Suppress generating WAL records during the upgrade
Dear hackers,
(CC: Julien, Sawada-san, Amit)
This is a fork thread from "[PoC] pg_upgrade: allow to upgrade publisher node" [1]https://commitfest.postgresql.org/44/4273/.
# Background
[1]: https://commitfest.postgresql.org/44/4273/
Followings describe the rough steps:
1. Boot old node as binary-upgrade mode
2. Check confirmed_lsn of all the slots, and confirm all WALs are replicated to downstream
3. Dump slot info to sql file
4. Stop old node
5. Boot new node as binary-upgrade mode
...
Here, step 2 was introduced for avoiding data loss. If there are some WAL records
ahead confirmed_lsn, such records would not be replicated anymore - it may be dangerous.
So in the current patch, pg_upgrade fails if other records than SHUTDOWN_CHECKPOINT
exits after any confirmed_flush_lsn.
# Problem
We found that following three records might be generated during the upgrade.
* RUNNING_XACT
* CHECKPOINT_ONLINE
* XLOG_FPI_FOR_HINT
RUNNING_XACT might be written by the background writer. Conditions for the generation are:
a. Elapsed 15 seconds since the last WAL creation or bootstraping of the process, and either of them:
b-1. The process had never create the RUNNING_XACT record, or
b-2. Some "important WALs" were created after the last RUNNING_XACT record
CHECKPOINT_ONLINE might be written by the checkpointer. Conditions for the generation are:
a. Elapsed checkpoint_timeout seconds since the last creation or bootstraping, and either of them:
b-1. The process had never create the CHECKPOINT_ONLINE record, or
b-2. Some "important WALs" were created after the last CHECKPOINT record
XLOG_FPI_FOR_HINT, which is raised by Sawada-san, might be generated by backend processes.
Conditions for the generation are:
a.

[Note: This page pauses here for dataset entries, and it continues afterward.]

triclinic Be2H3BO5 (space group P1), neutral hydrogen vacancy (site 1 of 3), 33-atom cell, from the pure elements; LDA (remark: doubtful: it includes the strain energy of another functional's geometry); defect formation enthalpy ΔH_f 3.81 eV
tetragonal BaCaPb (101) surface (space group P4/nmm), 17.8 Å film; HSE06; electron affinity 3.74 eV
rhombohedral ordered WS1.5Te0.5 (space group R3m); HSE06+D3(BJ); calculated band gap E_g 0.81 eV
monoclinic Pb3S2Br2 (space group C2/m); MS-PBEl (remark: doubtful: it includes the strain energy of another functional's geometry); formation energy from the elements -0.65 eV/atom
Sc4PtAu2Zn (space group R-3m); PET-OMat-S (machine-learned potential); formation energy from the elements -0.82 eV/atom
C54 RuAl2; optB88-vdW (remark: doubtful: it includes the strain energy of another functional's geometry); formation energy from the elements -0.69 eV/atom
TiNb2Sn (space group F-43m); MACE-MPA-0 (machine-learned potential); lowest ω_opt(Γ) (< 0 if imaginary) 143.8 cm-1
rhombohedral Mg3ZrCu4 (10-10) surface (space group R-3m), 3.8 Å film; r2SCAN; electronic density of states near the Fermi level (within about 0.2 eV) 0.670 states/eV per atom
orthorhombic Zr2CoSi (space group Pmc21), neutral silicon vacancy, 32-atom cell; PBEsol; electronic density of states near the Fermi level (within about 0.4 eV) 0.949 states/eV per atom
Sr4ZnIn, (110)-oriented film, about 8 Å thick; HSE12+SOC; calculated band gap E_g 0.00 eV
K2PdF4 (space group C2/m), (110) surface, 5.0 Å film; PBEsol; specific surface energy 0.29 J m⁻²
orthorhombic ScFe5Ga7 (space group Imm2), neutral hydrogen interstitial, 26-atom cell; r2SCAN; largest host-atom relaxation distance 0.108 Å
hexagonal ordered SrAuP0.5As0.5 (space group P-6m2), neutral lithium interstitial, 24-atom cell, from the pure elements; vdW-DF3-opt2; defect formation enthalpy ΔH_f 1.26 eV
rhombohedral Pt2Ag3 (10-11) surface (space group R-3m), 4.8 Å film; r2SCAN; specific surface energy 1.49 J m⁻²
rhombohedral HgAlBSnO6 (space group R3); PBEsol; static dielectric constant κ 26.8
tetragonal RhHg2 (space group P4/mmm), zinc incorporated on the mercury sublattice, 1 in 16; HSE12s; electronic density of states near the Fermi level (within about 0.4 eV) 0.278 states/eV per atom
orthorhombic La2Cu2Ga (100) surface (space group Immm), 8.6 Å film; PBEsol; specific surface energy 1.10 J m⁻²
rhombohedral CuNiAl12 (space group R-3); LDA; electronic density of states near the Fermi level (within about 0.4 eV) 0.395 states/eV per atom
monoclinic PdGeBi (001) surface (space group C2/m), 15.0 Å film; HISS (remark: doubtful: it includes the strain energy of another functional's geometry); specific surface energy 0.65 J m⁻²
monoclinic Ta3Mo8 (110) surface (space group C2/m), 8.3 Å film; r2SCAN+rVV10; electronic density of states near the Fermi level (within about 0.2 eV) 0.731 states/eV per atom
MoIr3Al2 (space group P4/mmm), (101) surface, 13.8 Å film; MS-B86bl (remark: doubtful: it includes the strain energy of another functional's geometry); specific surface energy 2.89 J m⁻²
CsKNa2SeTe (space group P4mm); rev-vdW-DF2 (remark: doubtful: it includes the strain energy of another functional's geometry); mixing energy relative to K2Na2SeTe and Cs2Na2SeTe in the P4mm structure 8.322 meV/atom
hexagonal V2MoB6 (space group P6/mmm), neutral molybdenum vacancy, 54-atom cell, from the pure elements; HSE06 (remark: doubtful: it includes the strain energy of another functional's geometry); defect formation enthalpy ΔH_f 0.45 eV
La3SmN4 (space group Pm-3m); r2SCAN+SOC (remark: doubtful: it includes the strain energy of another functional's geometry); mixing energy relative to SmN and LaN in the Fm-3m structure 27.07 meV/atom
tetragonal Ru5Ni2Al7 (space group P4/mmm); PET-OMat-S (machine-learned potential); arithmetic mean of the Voigt and Reuss shear moduli 96.36 GPa; Young's modulus (Voigt–Reuss–Hill average) 245.4 GPa; elastic stiffness coefficient c11 272.3 GPa; elastic stiffness coefficient c12 136.0 GPa; elastic stiffness coefficient c13 128.6 GPa; elastic stiffness coefficient c33 293.8 GPa
tetragonal ordered Mg0.5Hg0.5SiP2 (space group I-4), silver incorporated on the magnesium sublattice, 1 in 8; HSE12s; calculated widest DOS gap near the Fermi level E_F 1.488 eV; total magnetic moment per cell 1 μ_B; largest on-site spin moment 0.126 μ_B
trigonal Sn2PtSe6 (space group P-31m), two-dimensional structure, 2 layers; r2SCAN+rVV10+SOC; cleaving energy 0.29 J m⁻²
rhombohedral Mg2Rh3Ge2 (10-11) surface (space group R-3m), 7.2 Å film; WC (remark: doubtful); electronic density of states near the Fermi level (within about 0.2 eV) 0.612 states/eV per atom
cubic silver tetracyanoborate (AgBC4N4) (space group P-43m), scandium incorporated on the silver sublattice, 1 in 4; PBEsol; total magnetic moment per cell 2 μ_B; largest on-site spin moment 0.519 μ_B
Ba2Au3SnSb4 (space group C222), Sr substituting for Ba, 1 in 6; r2SCAN; substitution energy E_sub 0.56 eV
tetragonal LaCo4B4 (001) surface (space group P42/n), 3.8 Å film; HSE06; electronic density of states near the Fermi level (within about 0.2 eV) 0.416 states/eV per atom
monoclinic EuGa (space group C2/m); PET-OMat-S (machine-learned potential); average volume per atom 26.0 Å³/atom [experimental value: EuGa (P-1): volume = 27.53 Å³/atom (diffraction)]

Backend processes scanned any tuples (even if it was the system catalog), or either of them:
b-1. Data checksum was enabled, or
b-2. wal_log_hints was set to on
# Solution
I wanted to suppress generations of WALs during the upgrade, because of the "# Background".

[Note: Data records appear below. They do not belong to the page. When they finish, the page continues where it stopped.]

Computed values

CoSn in P2<sub>1</sub>3, #198 by r²SCAN -> largest atomic moment 1.16 μB, magnetisation 0.37 T, size of the spin polarisation at Fermi level 100 %, lead of parallel spins over the best other order 18 meV per magnetic atom
Ni<sub>6</sub>SnTe<sub>2</sub> in I4mm, #107 by r²SCAN (remark: the magnetic order is undecided) -> largest atomic moment 0.14 μB, magnetisation 0.02 T, size of the spin polarisation at Fermi level 12 %, lead of parallel spins over the best other order 0.0 meV per magnetic atom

Simulation summary

* trigonal MgAl2H8 (magnesium aluminum hydride) in P-3m1, two-dimensional (2D) nanosheet, thickness of 3 layers: HSEsol calculated band gap 5.6 eV
* trigonal Hg1 Se2 Zn1 in P3m1, (11-20) slab, 8.5 Å thick layer: DFT-HSE06 calculated band gap 2.0 eV
* HfTiSn2S8 in C2/m: DFT-PBEsol calculated band gap 0.0 eV
* hexagonal Hf1 N2 Zr1 in P-6m2: AM05 calculated band gap 0.0 eV
* rucklidgeite (PbBi2Te4) in R-3m: rev-vdW-DF2 calculated band gap 0.4 eV [experimental value: band gap = 0.23 eV (an indirect gap, at 17 K, by angle-resolved photoemission, on a single crystal)]
* ZrSn3S8 in P2/m: LAK calculated band gap 1.0 eV
* orthorhombic Na2S3 (sodium trisulfide) in Cmc21: PBE0 calculated band gap 3.0 eV
* orthorhombic Mo1 Se4 W1 in Pmmn: PBE+D3(BJ) calculated band gap 0.8 eV [experimental value: Mo0.5W0.5Se2 (monolayer, P63/mmc): optical gap = 1.65 eV (monolayer, 12 K, photoluminescence)]
* trigonal Ge1 Pb1 Si4 in P3m1, (11-20) slab, 6.1 Å thick layer: DFT-PBE calculated band gap 0.0 eV
* RuNiSi2, (110) film, about 8 Å thick, with Co for the outermost Ru: DFT (LDA) calculated band gap 0.0 eV
* Al3As2Sb in Imm2, (100) surface, 10.3 Å film: DFT-HSE06 calculated band gap 1.3 eV
* CoSe in P4/nmm, sheet, 1 layer: PBE+D3(BJ) calculated band gap 0.0 eV
* cubic aluminum nitride in F-43m, (110) slab, 7.7 Å thick layer: PBEsol+D3(BJ) calculated band gap 2.3 eV [experimental value: bulk AlN (zinc blende, F-43m): band gap = 5.34 eV (indirect)]
* CdCl2 in R-3m, sheet, 4 layers: HSE06@PBE calculated band gap 4.9 eV [experimental value: bulk CdCl2 (R-3m): band gap = 6.4 eV (single crystal, near-normal-incidence reflectance)]
* β-silicon nitride, (0001) slab, 7.3 Å thick layer: PBE0@PBE calculated band gap 4.1 eV [experimental value: bulk Si3N4 (amorphous): band gap = 5.0 eV (stoichiometric)]
* monoclinic Nb2 S3 Se4 Te1 W2 in Cm: DFT-HSE06 calculated band gap 0.0 eV
* In2Ga2SbP3 in Cmm2: WC (remark: doubtful: so small a gap may close between the k-points) calculated band gap 0.0 eV
* NaLiAl2O4 in C2/m: HSE06@PBE calculated band gap 7.4 eV
* Cu2TlSe2 in I4/mmm, (100) surface, 7.6 Å film: DFT-r2SCAN calculated band gap 0.0 eV
* orthorhombic Al1 Ga1 N1 P1 in I212121: HSE06@PBE calculated band gap 2.6 eV
* scheelite-type KO4I, (001) slab, 9.7 Å thick layer: PBE0@PBE calculated band gap 5.4 eV
* tetragonal C1 S1 Ti4 in I-4m2, (100) slab, 6.7 Å thick layer: DFT-PBEsol calculated band gap 0.0 eV
* orthorhombic Nb1 O8 Sn1 V2 in Immm: DFT-r2SCAN calculated band gap 0.0 eV
* monoclinic HfZrO4 (HZO) in P21/m, (010) slab, 7.1 Å thick layer: PBE0@PBE calculated band gap 6.1 eV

Regarding the RUNNING_XACT and CHECKPOINT_ONLINE, it might be OK by removing the
condition b-1. The duration between bootstrap and initial {RUNNING_XACT|CHECKPOINT_ONLINE}
becomes longer, but I could not find impacts by it.
As for the XLOG_FPI_FOR_HINT, the simplest way I came up with is not to call
XLogSaveBufferForHint() during binary upgrade. Considerations may be not enough,
but I attached the patch for the fix. It passed CI on my repository.

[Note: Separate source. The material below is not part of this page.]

LAK on r²SCAN geometries gives an O atom (bonded to 1 In and 2 Ga at 1.84 to 2.25 Å) in low-density amorphous InGaZnO4 (4.75 g/cm³) (quenched structure 3, no defects) (remark: such values missed their lab check; a learned potential made the glass) a ¹⁷O quadrupolar coupling constant C_Q of 4.92 MHz.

Do you have any other considerations about it?
An approach, which adds "if (IsBinaryUpgare)" in XLogInsertAllowed(), was proposed in [2]/messages/by-id/20210121152357.s6eflhqyh4g5e6dv@dalibo.com.
But I'm not sure it could really solve the issue - e.g., XLogInsertRecord() just
raised an ERROR if !XLogInsertAllowed().
[1]: https://commitfest.postgresql.org/44/4273/
[2]: /messages/by-id/20210121152357.s6eflhqyh4g5e6dv@dalibo.com
Best Regards,
Hayato Kuroda
FUJITSU LIMITED
Attachments:
0001-Suppress-generating-WAL-records-during-the-upgrade.patchapplication/octet-stream; name=0001-Suppress-generating-WAL-records-during-the-upgrade.patchDownload
From ffa72cd4067b5d31ce6dc6bc2818607425181913 Mon Sep 17 00:00:00 2001
From: Hayato Kuroda <kuroda.hayato@fujitsu.com>
Date: Tue, 8 Aug 2023 08:08:31 +0000
Subject: [PATCH] Suppress generating WAL records during the upgrade
---
src/backend/access/transam/xlog.c | 3 ++-
src/backend/postmaster/bgwriter.c | 5 +++--
src/backend/storage/buffer/bufmgr.c | 5 +++++
3 files changed, 10 insertions(+), 3 deletions(-)
diff --git a/src/backend/access/transam/xlog.c b/src/backend/access/transam/xlog.c
index 60c0b7ec3a..2f1cbc6898 100644
--- a/src/backend/access/transam/xlog.c
+++ b/src/backend/access/transam/xlog.c
@@ -6555,7 +6555,8 @@ CreateCheckPoint(int flags)
if ((flags & (CHECKPOINT_IS_SHUTDOWN | CHECKPOINT_END_OF_RECOVERY |
CHECKPOINT_FORCE)) == 0)
{
- if (last_important_lsn == ControlFile->checkPoint)
+ if (XLogRecPtrIsInvalid(last_important_lsn) ||
+ last_important_lsn == ControlFile->checkPoint)
{
WALInsertLockRelease();
END_CRIT_SECTION();
diff --git a/src/backend/postmaster/bgwriter.c b/src/backend/postmaster/bgwriter.c
index caad642ec9..95d88ac8bc 100644
--- a/src/backend/postmaster/bgwriter.c
+++ b/src/backend/postmaster/bgwriter.c
@@ -276,6 +276,7 @@ BackgroundWriterMain(void)
{
TimestampTz timeout = 0;
TimestampTz now = GetCurrentTimestamp();
+ XLogRecPtr last_important = GetLastImportantRecPtr();
timeout = TimestampTzPlusMilliseconds(last_snapshot_ts,
LOG_SNAPSHOT_INTERVAL_MS);
@@ -287,8 +288,8 @@ BackgroundWriterMain(void)
* start of a record, whereas last_snapshot_lsn points just past
* the end of the record.
*/
- if (now >= timeout &&
- last_snapshot_lsn <= GetLastImportantRecPtr())
+ if (now >= timeout && last_snapshot_lsn <= last_important &&
+ !XLogRecPtrIsInvalid(last_important))
{
last_snapshot_lsn = LogStandbySnapshot();
last_snapshot_ts = now;
diff --git a/src/backend/storage/buffer/bufmgr.c b/src/backend/storage/buffer/bufmgr.c
index df22aaa1c5..db0fc4ef96 100644
--- a/src/backend/storage/buffer/bufmgr.c
+++ b/src/backend/storage/buffer/bufmgr.c
@@ -4588,8 +4588,13 @@ MarkBufferDirtyHint(Buffer buffer, bool buffer_std)
*
* We don't check full_page_writes here because that logic is included
* when we call XLogInsert() since the value changes dynamically.
+ *
+ * XXX: avoid to write WAL if we are in the binary-upgrade mode. Some
+ * catalogs are read during the upgrade, but it may trigger to generate
+ * XLOG_FPI_FOR_HINT. It may become the "WAL hole".
*/
if (XLogHintBitIsNeeded() &&
+ !IsBinaryUpgrade &&
(pg_atomic_read_u32(&bufHdr->state) & BM_PERMANENT))
{
/*
--
2.27.0